The path took me around and behind hillocks on the way, but I went up and over them on my return. Once I caught myself avoiding looking – the grandeur of the views, the colours – as if I didn’t know what to do with them they were so wonderful.
Going back I wasn’t the only one out on this beautiful afternoon – I discovered it is quite a busy stretch.
Gentle paths curve through the spring-green grass, undulating with the landscape – there is some good climbing to strengthen your thighs!
You can spot the Northern Brown Argus butterfly according to the sign, and it’s a bird watchers paradise (guillemots and razorbills, shags and cormorants amongs others). I watched a starling with its petrol green head, perched on a fencepost, feathers disrupted as the wind attempted to dislodge it.
St Abbs Lighthouse
68 Metres above sea level, the lighthouse was built by David and Thomas Stevenson. It is automated now, remotely monitored, so there is no lighthouse keeper. It flashes white every 10 seconds to warn sailors of the rocks below.
My walking future was ahead of me: a tarmaced road between knolls, jagged rocks and chiselled cliffs; the power station with a polluting cloud coming out of its tallest chimney; Berwick Law (a little hill all on its own near North Berwick); Bass Rock (an island off that coast); and Edinburgh beyond.
Back in the village, I was sitting dozing in the sun when William came up to tell me his life story. At 88 years he has had two sticks and two wives, he told me in his Sussex accent. He was born 2 months after his parents were married, he explained, which was why they left the place of his birth, but later they were forgiven and returned. He was a member of the fire service in both Salisbury and Hereford (both places I have relatives, I said, but he wasn’t really listening!). He was drawn to speak to me with my rucksack beside me because he is a lifelong member of the Berwick Ramblers.
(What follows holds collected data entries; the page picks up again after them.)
# A fitted model's guesses (not first-principles results)

* Zn2Si2AsP3 (#5), carbon-on-arsenic substitution, at the defect's most favorable μ limit: ML-r2SCAN with HSE06 band edges (remark: further charges may be stable) formation energy with Fermi level in mid gap 1.6 eV
* barium gallium aluminum telluride (BaGaAlTe4) (#125), silicon-on-gallium substitution, at the defect's most favorable μ limit: ML-r2SCAN+rVV10 with HSE06 band edges (remark: further charges may be stable) formation energy with Fermi level in mid gap 0.1 eV
* copper indium diselenide (#122), magnesium in an interstitial position: an ML model of the study of a defect (r2SCAN, against HSE06's band edges) (remark: further charges may be stable) defect's formation energy in mid-gap, under the growth that favours it 1.7 eV
* beryllium gallium tin arsenide (BeGa2SnAs4) (#121), hydrogen in an interstitial position: an ML model of the study of a defect (r2SCAN+rVV10, against HSE06's band edges) (remark: further charges may be stable) defect's formation energy in mid-gap, under the growth that favours it 2.0 eV
* beryllium silicon nitride (#29), beryllium antisite on the nitrogen site, at the defect's most favorable μ limit: ML-r2SCAN with HSE06 band edges (remark: further charges may be stable) formation energy with Fermi level in mid gap 4.9 eV
* cadmium metavanadate (#12), polonium-on-oxygen substitution, at the defect's most favorable μ limit: ML-r2SCAN with HSE06 band edges (remark: further charges may be stable) formation energy with Fermi level in mid gap 2.5 eV
* magnesium tin tantalum oxide (Mg2SnTa2O8) (#15), iron-on-tin substitution, at the defect's most favorable μ limit: ML-r2SCAN with HSE06 band edges (remark: further charges may be stable) formation energy with Fermi level in mid gap 1.0 eV
* TaON (P21/c), Zr on Ta's site, in the growth that favours it most: ML-r2SCAN with HSE06 band edges (remark: further charges may be stable) formation energy with Fermi level in mid gap 1.5 eV
* thallium indium disulfide (#122), sulfur interstitial, at the defect's most favorable μ limit: ML-r2SCAN+rVV10 with HSE06 band edges (remark: further charges may be stable) formation energy with Fermi level in mid gap 0.9 eV
* lanthanum oxybromide (#129), fluorine-on-oxygen substitution, at the defect's most favorable μ limit: ML-r2SCAN with HSE06 band edges (remark: further charges may be stable) formation energy with Fermi level in mid gap -1.7 eV
* silver copper sulfide (#62), samarium-on-silver substitution, at the defect's most favorable μ limit: ML-r2SCAN with HSE06 band edges (remark: further charges may be stable) formation energy with Fermi level in mid gap 3.1 eV
* barium strontium titanium oxide (Ba7SrTi8O24) (#107), manganese-on-titanium substitution: an ML model of the study of a defect (r2SCAN, against HSE06's band edges) (remark: further charges may be stable) defect's formation energy in mid-gap, under the growth that favours it 0.1 eV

After our conversation, the bus came into view and only then did I realise that I barely had any cash. The driver said coins only and waited while I dashed back to the cafe (visit #3 that day) where they gave me £2 (they couldn’t do cash-back) saying I could give it to them another time. What a fantastic gesture!
It was a short day’s walk (4 hours maximum) with quite a lot of climbing. I felt taller and prouder inside and only at the end did I feel a twinge in the instep of my left foot, otherwise no pain or difficulty at all. Less is more!
I advise you to walk in the other direction if you do not have a car and a friendly person to pick you up because there is nowhere to stay at Drylaw, only a car park, and it is too far (29 kms – remember that there are a lot of slopes and hills) to walk from Eyemouth all the way to Cockburnspath.
My timings: 2 hours on the bus from Edinburgh to Eyemouth; 1.5 hours walk to Coldingham Bay; half an hour on to St Abbs Village; 45 minutes to St Abbs Head lighthouse. You could probably do it quicker, but I savoured it all. The 235 bus from St Abbs to Berwick-upon-Tweed takes about half an hour (£3 odd), and the train from Berwick to Edinburgh about 45 minutes.
Remember to check the sunrise and -set, and co-ordinate with travel and walking times if you are also hiking in winter/early spring!
There is almost no accommodation along the path excepting at Berwick-upon-Tweed. If you know of any (other than the bunkhouse below) please do let me know and I will add it to the blog later. Of course if it was summer you could wild camp like Rucksack Rose.